Profit before tax in the Capital Markets Business segment fell to EUR 47 million in the first half of the year (previous year: EUR 195 million). This was caused by cautious customer business and increasing credit spreads as a result of the uncertainty on the capital markets due to the political developments in Italy. Also, higher income from sales of securities was generated in a favorable market environment in the previous year. The cooperation with the savings banks, including business with certificates for private customers, continued to develop well, with LBBW maintaining its position as one of the leading companies in Germany. In primary market business, the Bank under difficult conditions even strengthened its market position in issuing covered bonds.
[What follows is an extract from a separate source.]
Calculated properties

Hg5Re2O10 (P21/c) by r2SCAN+rVV10 -> enthalpy of formation -1.1 eV per atom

The Private Customers/Savings Banks segment returned to the black in the first six months. Its profit before tax improved to EUR 7 million after six months (previous year: EUR -15 million). This was mainly due to a significant decline in IT expenses. In customer business, mortgaging performed well with far more transactions. Growth in business with high net-worth private clients was also well above the market average. Collaborative partnerships with the savings banks once again contributed to record volumes in development lending. LBBW set a new record with a new business volume of EUR 3.55 billion in the first half of the year. This was driven by strong demand for digitalization, innovation and energy efficiency financing.
For the year as a whole, LBBW continues to forecast consolidated profit before tax in the mid-three-digit million euro range.
Business figures for the LBBW Group as at 30 June 2018
|1 Jan 2018 – 30 Jun 2018||1 Jan 2017 – 30 Jun 2017*||Change in EUR million||Change in %|
|Net interest income||796||797||– 1||– 0.1|
|Net fee and commission income||262||270||– 8||– 3.0|
|Net gains/losses on remeasurement and disposal||135||191||– 56||– 29.5|
|of which allowances for losses on loans and securities **||– 33||– 40||7||– 17.1|
|Other operating income/expenses||58||56||2||3.6|
|Total operating income/expenses||1,250||1,313||– 63||– 4.8|
|Administrative expenses||– 878||– 897||19||– 2.1|
|Expenses for bank levy and deposit guarantee system||– 89||– 69||– 20||28.7|
|Guarantee commission for the State of Baden-Württemberg||0||– 38||38||– 100.0|
|Net income/expenses from restructuring||0||– 30||30||– 99.9|
|Consolidated profit/loss before tax||282||279||4||1.4|
|Income taxes||– 77||– 77||1||– 0.9|
|Net consolidated profit/loss||206||201||5||2.3|
Figures may be subject to rounding differences. Percentages are based on the exact figures.
* The previous year’s figures based on IAS 39 were transferred to the structure of the IFRS 9 scheme without adjustment.
** Relates to the category “Financial assets at amortized cost”.
|30 Jun 2018 in EUR billion||31 Dec 2017 in EUR billion||Change in EUR billion||Change in %|
|30 Jun 2018 in %||31 Dec 2017 in %|
|CET 1 capital ratio (CRR/CRD IV „fully loaded“)||14,9||15,7|
|Total capital ratio (CRR/CRD IV „fully loaded“)||21,5||22,2|
|1 Jan 2018 – 30 Jun 2018 in %||1 Jan 2017 – 30 Jun 2017* in %|
|Return on equity (ROE)||4,4||4,3|
|Cost/income Ratio (CIR)||75,4||76,4|
* After consideration of adjusted calculation according to IFRS 9 adjustment.